Tuesday, May 21, 2013

I Will Trade My Bears For Gold

It is the evening after my second day at my new job, my 9 to 5 gig at the library, and I am exhausted in a way I did not know it was possible to be. It has jarred me roughly, this switch of life, and I am in tatters after the full eight hours on my feet, wearing my social face. When I drive home from work I cry because I'm too tired to take care of my daughters and I want to take care of them. After three hours of socialization my eyes glaze over and I can't understand anything anyone says and find it difficult even to make eye contact. Eight hours leaves me collapsed in my bed in the darkness. Twice last week I dreamed of bears.

It is humid here tonight and the air smells like vacation. My feet and legs and brain feel the farthest from vacation I have ever felt, but as I drive home from Target where I had to go to buy the dreaded khaki pants and trainers, work attire, it feels and smells just like the time I went to Florida. My best friend and I flew to the gulf coast for a concert, and after spending the day camping out at the gates to get front row seats, and a few hours screaming our hearts out, we ended up in some joint that memory has left hazy around all the edges. The only clear detail is that I was served the very best cheeseburger I'd ever had, and that we were young women and two young men approached us and we joined them for a night of revelry. We needed a ride back to our motel room and they drove us in their truck, three of us in the back of the flat bed with the aqua-scented, the maybe coconut scented breeze in our hair and that song by Nelly that was big that year playing on the radio. A song that was wistful, that knew it was young. We drove to the liquor store and back to our motel and as the night wore on, a strange thing happened. My best friend was beautiful in an exotic way, a way I could never be, with Mexican chocolate eyes and silky sheets of black hair and cinnamon skin. She was also model-thin, and for years I'd played the shadow to her allure, I had never been the one that was beautiful. But as this night wore on, this night in Florida by the sea, it became clear to us that for the first time in our young lives the men were more attracted to me. It baffled us both. When the time came for such things--not for making love, I did not go so far as that, but the time for making pairs--I was paired off with the  better catch of the two, and I remember catching my friend's eye across the room, both of us in wonder. The world was upside down. I have a picture of me taken that night, somewhere. I'm wearing a white halter top and I am smiling with a confidence I rarely catch on myself in pictures. We were young and in Florida and these boys were kind and I was beautiful and when someone said skinny dip--maybe it was me--and we ran out to the motel pool and climbed the gate that was locked around it, my friend hugged her hands to her chest but I left my bikini top and bottom on the concrete and I jumped full in. We were not yet 21.

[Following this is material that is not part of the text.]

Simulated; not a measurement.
{"formula": "AgBiGe2S6", "space_group": "C2/c", "property": "band gap", "method": {"name": "HSE06, without phonons or spin–orbit coupling, but for the values that name the coupling", "program": "dft", "known_error": "In our tests on 56 compounds of Tl, Pb or Bi, HSE06 without spin–orbit coupling missed the measured gap by 0.5 eV on average, and was usually too wide."}, "notes": ["The change that spin–orbit coupling makes to the gap is from HSE06 made self-consistent with it.", "In our tests on 16 gaps under 4 eV, HSE06 with the coupling was 0.2 eV narrower than measured on average, and it can be 1 eV narrower in an ionic crystal.", "Coordinates of k are in the reciprocal axes of the conventional cell."], "structure": {"cell": {"a": 12.737, "b": 11.858, "c": 6.529, "beta": 106.1}, "sites": [["Ag", "4e", 0, 0.1981, 0.25], ["Bi", "4e", 0, 0.6232, 0.25], ["Ge", "8f", 0.2024, 0.0771, 0.7621], ["S", "8f", 0.1178, 0.4195, 0.1737], ["S", "8f", 0.135, 0.0698, 0.046], ["S", "8f", 0.1361, 0.2366, 0.6006]], "relaxed_in": "r²SCAN", "starting_structure": "a calculated one from the Alexandria database"}, "values": {"band_gap_eV": 1.9, "gap_type": "indirect", "valence_top_at": "zone-boundary point k = (1, 0, 0)", "conduction_bottom_at": "zone-boundary point k = (0.5, 0.5, −0.5)", "least_direct_gap_eV": 1.94, "least_direct_gap_at": "zone-boundary point k = (1, 0, 0)", "band_gap_with_spin_orbit_eV": 1.61, "least_direct_gap_with_spin_orbit_eV": 1.68}, "ground_state": {"method": "r²SCAN", "program": "dft", "energy_above_hull_meV_per_atom": 53, "band_gap_eV": 1.38, "band_gap_with_spin_orbit_eV": 1.15, "magnetic_order": "none"}, "run_times": {"this_property": ["HSE06 single point with band energies (20 atoms, 36 k-points, bands at 6 k-points): 30 s on 32 vCPUs (AMD EPYC).", "HSE06 single point with band energies (20 atoms, 12 k-points, bands at 1 k-point): 15 s on 16 vCPUs (AMD EPYC).", "HSE06+SOC single point with band energies (20 atoms, 12 k-points, bands at 1 k-point): 69 s on 32 vCPUs (AMD EPYC).", "Together these used 57 vCPU-minutes."]}}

I remembered all this as I drove home from buying the damn khaki pants, too tired to even be moved by "Thunder Road". But a woman at my new job has had a dream of me. I waited for her to say bears, but no. She said, you were swathed in gold. A gold, diaphanous dress that was luminous, drenched in light, that flared like a mermaid's tale and on your head was a crown of gold filaments, sparkling in the sun. I will take this for a good omen and anyway, it's a blessing for an exhausted mother of two to drive home in the evening and remember that time in Florida when the air smelled like coconut and her body sliced the water like an innocent and torsional mermaid, a Melusine, a thing that changes shape and is free of shame in her unswathed skin, as if the story of Eve had never been told.

Monday, May 13, 2013

In Which My Husband Is Sweet Unto Me

(with clarification*)

A legend of us is that on one of our first dates, Noah and I were playing cards with some friends at a hipster coffee house in Lodo and at one point Noah looked at me and said "I like my coffee like I like my women: bitter and strong".  Now, folks were so afraid of me in those days that chairs pushed back from the table and the music screeched off and somebody may have broken a bottle over a bar for an impromptu shank, I don't know.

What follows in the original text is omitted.